Salmon have a very limited ability to make EPA and DHA. The concentration of EPA and DHA in their flesh is directly linked to their diet, which in the wild is rich in fish oil.
Farmed salmon feed used to contain 100 per cent fish oil, rich in EPA and DHA, but supplies of sustainable fish oil are limited. As salmon farming grows, more and more feed is required but the levels of available fish oil remain unchanged.
The amount of fish oil used in feed is therefore decreasing and is now supplemented with an increasing percentage of vegetable oil, resulting in lower levels of EPA and DHA in salmon.
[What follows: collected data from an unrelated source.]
Computed values

## manganese aluminate (MnAl₂O₄) (Imma)
r2SCAN+U results
electron occupation of the 3d subshell per manganese atom: 5.2
mean energy of the filled manganese 3d states measured from the valence band edge: -2.90 eV
electron occupation of the 3p subshell per aluminum atom: 0.7
mean energy of the filled aluminum 3p states measured from the valence band edge: -6.39 eV
electron occupation of the 2p subshell per oxygen atom: 5.2
mean energy of the filled oxygen 2p states measured from the valence band edge: -5.20 eV

## BiO₆Ru₂ (P3̄1m)
r2SCAN meta-GGA results
electron occupation of the 6s subshell per bismuth atom: 1.8
mean energy of the filled bismuth 6s states measured from the valence band edge: -9.23 eV
electron occupation of the 6p subshell per bismuth atom: 1.2
mean energy of the filled bismuth 6p states measured from the valence band edge: -5.18 eV
electron occupation of the 4d subshell per ruthenium atom: 5.8
mean energy of the filled ruthenium 4d states measured from the valence band edge: -4.08 eV

## Cu₄La₃O₂Sb₄ (I4/mmm)
r2SCAN meta-GGA results
electron occupation of the 5s subshell per antimony atom: 1.6
mean energy of the filled antimony 5s states measured from the Fermi level: -9.73 eV
electron occupation of the 5p subshell per antimony atom: 3.8
mean energy of the filled antimony 5p states measured from the Fermi level: -3.12 eV
electron occupation of the 2p subshell per oxygen atom: 4.7
mean energy of the filled oxygen 2p states measured from the Fermi level: -3.95 eV

## TaZn₆Zr (P4/mmm)
r2SCAN meta-GGA results
electron occupation of the 4d subshell per zirconium atom: 4.0
mean energy of the filled zirconium 4d states measured from the Fermi level: -1.56 eV
electron occupation of the 5d subshell per tantalum atom: 5.1
mean energy of the filled tantalum 5d states measured from the Fermi level: -1.70 eV
electron occupation of the 3d subshell per zinc atom: 9.9
mean energy of the filled zinc 3d states measured from the Fermi level: -7.09 eV

## BaLaO₆Pu (P3̄1c)
r2SCAN+U results
electron occupation of the 5p subshell per barium atom: 5.9
mean energy of the filled barium 5p states measured from the valence band edge: -10.40 eV
electron occupation of the 5d subshell per lanthanum atom: 1.1
mean energy of the filled lanthanum 5d states measured from the valence band edge: -2.13 eV
electron occupation of the 4f subshell per lanthanum atom: 0.2
mean energy of the filled lanthanum 4f states measured from the valence band edge: -1.18 eV

## I₇La₃Te (P3m1)
r2SCAN+rVV10 results
electron occupation of the 5d subshell per lanthanum atom: 1.8
electron occupation of the 4f subshell per lanthanum atom: 0.2
mean energy of the filled lanthanum 4f states measured from the valence band edge: -0.82 eV
electron occupation of the 5s subshell per tellurium atom: 1.8
mean energy of the filled tellurium 5s states measured from the valence band edge: -8.96 eV
electron occupation of the 5p subshell per tellurium atom: 4.5

## Ba2InNbO6 (P4/mmm)
r2SCAN meta-GGA results
electron occupation of the 4d subshell per niobium atom: 2.6
mean energy of the filled niobium 4d states measured from the valence band edge: -4.81 eV
electron occupation of the 2p subshell per oxygen atom: 5.1
mean energy of the filled oxygen 2p states measured from the valence band edge: -2.95 eV

## Cs2RbTlCl4 (P2/m)
r2SCAN+rVV10 results
electron occupation of the 6p subshell per thallium atom: 0.7
electron occupation of the 3p subshell per chlorine atom: 5.7
mean energy of the filled chlorine 3p states measured from the valence band edge: -1.25 eV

Consumers need to be aware of the varying levels of EPA and DHA in salmon and ensure that they eat enough to reach the recommended intake levels of 250 mg per day, as recommended by the WHO.
"In making this video, we hope that both retailers and consumers look closely at the nutritional content of the salmon that we eat. As an industry, it is important to ensure that nutritional levels in farmed fish are clearly communicated to consumers," said Andrew Mallison, Director General, IFFO.